Even in articles like this, there's an assumption that eventually you'll have to get office space. But companies like Automattic and 37signals make me wonder. Especially if you had a strong focus in hiring and developing processes to facilitate virtual teams, could you go indefinitely without having a headquarters?


I didn't take that from this article. The key question was : “Is getting an office space going to help grow my business?”. Sure seems like David's saying that if you never answer a firm yes, you never need one.


At some point we know that we’ll have to get an office space. You usually reach that point when you need to hire outside your personal network or grow beyond a certain size, the exact size depending on your situation. When it’s time to move it out of your house or the coffee shop, you will know. It’s time to move out only when the the answer to the question “Is getting an office space going to help grow my business?” is a firm, “Yes.”

To me, that reads as an assumption that, at some point, you'll have to get an office. But what I want to know is: can you build a virtual Fortune 500 company?


It depends on quite a few things. At Akvo.org (11 people) we have rented office space, very strategically placed at the entrance to one of the meeting spaces/hubs in our sector. Nearly every CEO who works in the sector walks past our massive posters and office in a year.

But we also find that the fast paced environment our partnership people work a lot better when they can sit together and bring in people to see them at a fixed office.

We are sub-letting, but we have a headquarters. However, the majority of our people (6 people) work from home. And anyone can telecommute whenever they want.


I believe Automattic and 37signals both have office space. The former in SF and the latter in Chicago.

I think the founders don't work there full time at either, but I'm pretty sure some people do.


iirc 37signals has an office. It's just that everyone has the option to telecommute as much as they want.


They also have almost half their team scattered around the world.


Unrelated to offices, but twice a year they fly everyone in for a weeklong retreat somewhere (not the main office, more like a resort, country house, etc)


Yeah, I think doing stuff like this would be crucial, maybe even more like once a quarter.


100% agreed. I've participated with a startup/think tank recently (http://webecologyproject.org) and while we could have had offices- we didn't. It worked so much better for the most part.

Our downside to this was twofold however:

1) We choose our team poorly & it was too big. That isn't to say that these aren't all simply wonderful people, but for making a highly efficient machine- it was a hodge podge of people with various levels of interest, skills, experience and commitment. We crept up to 10-12 people quickly and since it wasn't a formalized business structure at first this seemed ok. We were however all in the same geographic location (Cambridge).

2) We had too many meetings, which people stopped attending and become ineffective. These became a time sink. People would defer conversation to the meetings instead of our internal email list (which for some conversations is the right thing to do), but then these became lengthy 4-5 hour meetings that stopped getting things done.

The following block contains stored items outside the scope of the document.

Calculated properties

| Compound | Symmetry | Case | Method | Remark | Result | measured |
|---|---|---|---|---|---|---|
| B2 TiRu | Pm-3m | - | PW91 | - | DOS near EF (about ±0.2 eV) 0.277 states/eV per atom; ⟨vF⟩ 6.331 10⁵ m/s | - |
| CuZn | Pm-3m | on the lattice of AuZn | r2SCAN | without LO-TO splitting | top zone-centre optical mode 110 cm-1 | - |
| Al2Ru | Fm-3m, no. 225 | - | PET-OMat-S (machine-learned potential) | - | VRH shear modulus G 34.79 GPa; E_Hill 95.69 GPa; elastic modulus C11 176.0 GPa; elastic modulus C12 103.7 GPa; elastic modulus C44 33.90 GPa; νH 0.375 | - |
| β-Si3N4 | P63/m, no. 176 | (0001) in-plane biaxial strain of +1% | GFN1-xTB (tight binding) | - | volume per atom 11 Å³/atom | unstrained Si3N4 (P63/m): volume 10.39 Å³/atom (200 K, diffraction) |
| GaBNAs | P-6m2, no. 187 | - | PET-OMat-S+D3(BJ) (machine-learned potential) | - | formation energy 0.2 eV atom⁻¹ | - |
| Cu3PAs | Pmm2, no. 25 | - | r²SCAN+D3(BJ) | doubtful: it includes the strain energy of another functional's geometry | formation energy 0.1 eV atom⁻¹ | - |
| GeSe2 | Fdd2 | - | r2SCAN | doubtful | harmonic average of the effective mass of holes over crystal directions 1.789 mₑ | - |
| K2PtC2 | P-3m1 | +4.5% biaxial strain in the (11-20) plane, other dimensions held | PBEsol | - | E_strain 49.66 meV atom⁻¹; mean in-plane stress σ∥ (positive = tensile) 7.224 GPa | - |
| MgZnO2 | R-3m | +3% uniaxial strain along [0001] | rigid-ion Morse (force field) | - | volume per atom 9 Å³/atom | - |
| ZnSiCl6 | P-3, no. 147 | - | AM05 | doubtful: it includes the strain energy of another functional's geometry | formation energy -1.0 eV atom⁻¹ | - |
| wurtzite BeO | P63mc, no. 186 | - | PBE | - | lowest zone-center optical phonon frequency (negative if imaginary) 327.3 cm-1; mean high-frequency relative permittivity 3.095 | electronic permittivity 2.95 (square of refractive index) |
| Ba6ZrSnO2 | P4/mmm, no. 123 | - | SevenNet-0 (machine-learned potential) | - | formation energy -1.1 eV atom⁻¹ | - |
| CdSiAsBr | P3m1, no. 156 | - | rev-vdW-DF2 | doubtful: the average over energy may be far from the value at the Fermi level itself, and can even change the other way | DOS near EF (about ±0.2 eV) 0.158 states/eV per atom | - |
| Pd3Ni3GeSi2 | P-6, no. 174 | - | PBEsol | - | a-axis length 6.150 Å; c-axis lattice parameter 3.462 Å; ρ_calc 9.139 g/cm³; ⟨dNN⟩ 2.368 Å; distance from silicon to the closest atom in its first coordination shell 2.317 Å; longest Si–X distance (X = first-shell neighbor) 2.495 Å | - |
| BeSO4 | I-4, no. 82 | uniaxially strained by -1% along [110] | HSE06+D3(BJ) | - | calculated minimum direct band gap 9.240 eV | - |
| RbK2Mn2F7 | I4/mmm, no. 139 | (001) in-plane biaxial strain of +0.5% | r2SCAN | not the ground state | net magnetization 0.8 Bohr magnetons per atom | - |
| Ru3Co | Pmm2, no. 25 | - | PBEsol | - | ρ_calc 11.94 g/cm³; ⟨dNN⟩ 2.566 Å; a-axis length 2.659 Å; b 4.153 Å; c-axis lattice parameter 4.560 Å; average distance from the Co site to its 12 nearest neighbors 2.604 Å | - |
| W3Pt | Cmmm | at 4.5 GPa | PBEsol | - | DOS near EF (about ±0.2 eV) 0.541 states/eV per atom; ⟨vF⟩ 5.704 10⁵ m/s | - |
| Ba2TiSnO6 | Fm-3m, no. 225 | - | MACE-MPA-0 (machine-learned potential) | - | volume per atom 14 Å³/atom | - |
| SnGeSi2O8 | Cmm2 | -1% biaxial strain in the (001) plane | PBEsol | - | harmonic average of the effective mass of holes over crystal directions 1.355 mₑ; E_strain 2.594 meV atom⁻¹; mean in-plane stress σ∥ (positive = tensile) -4.314 GPa | - |
| D019 Ti3Ga | P63/mmc | -0.75% biaxial strain in the (0001) plane | PBEsol | - | lowest zone-center optical phonon frequency (negative if imaginary) 135.7 cm-1 | - |
| L12 TiPd3 | - | - | PET-OMat-S (machine-learned potential) | - | longitudinal sound velocity vl (polycrystalline) 5.283 km s⁻¹; S-wave velocity of the polycrystalline material 2.912 km s⁻¹; Debye temperature ΘD from the average sound velocity 391.0 K | - |
| NdCo3NiC | P6/mmm | - | PBE | - | formation energy -0.1 eV atom⁻¹ | - |
| YCrO3 | Pm-3m, no. 221 | - | PBEsol | not the ground state | highest spin magnetic moment among all atomic sites 2.580 Bohr magnetons | YCrO3 (orthorhombic perovskite, Pnma): ordered moment 3 μB (for Cr, neutron diffraction) |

Our coding slowed. Decisions stopped being made, interest was lost slowly.

These are points very specific to our group and I totally agree on holding off on office space until you MUST have it. Keeping costs down and excellent workflow up initially are a must. Just don't try it with 10 people and don't kill people with mandatory meetings. Use IRC or some other tool religiously.

If anything, look into a coworking space like Betahouse (http://betahouse.org) or New Work City.


I agree with the point that you don't need office space early on. The key is being in constant contact with the other team members. Some developers love to chat/IM on skype all day long from home. It depends on your team dynamics.

But once in a while, you need serious face-to-face brainstorming. That's where your coffee shop probably saves you. No one has designed a tool yet that allows several people to really have a brainstorming session remotely (hint for a future YC startup: if you have a solution to this problem, go for it).


Completely agree with the premise David. I'm running CheapToday.com virtually. We have 7 people working remotely w/ Board Members in London but with LOTS of interpersonal collaboration & communication. Video conferencing has helped quite a bit. Essentially, money goes to essential needs - people & customers/marketing. Very liberating & cost efficient. Highly recommended approach.


Your blog's design is extremely familiar. It might be wise to differentiate it a bit more.


Could someone explain why this was downvoted?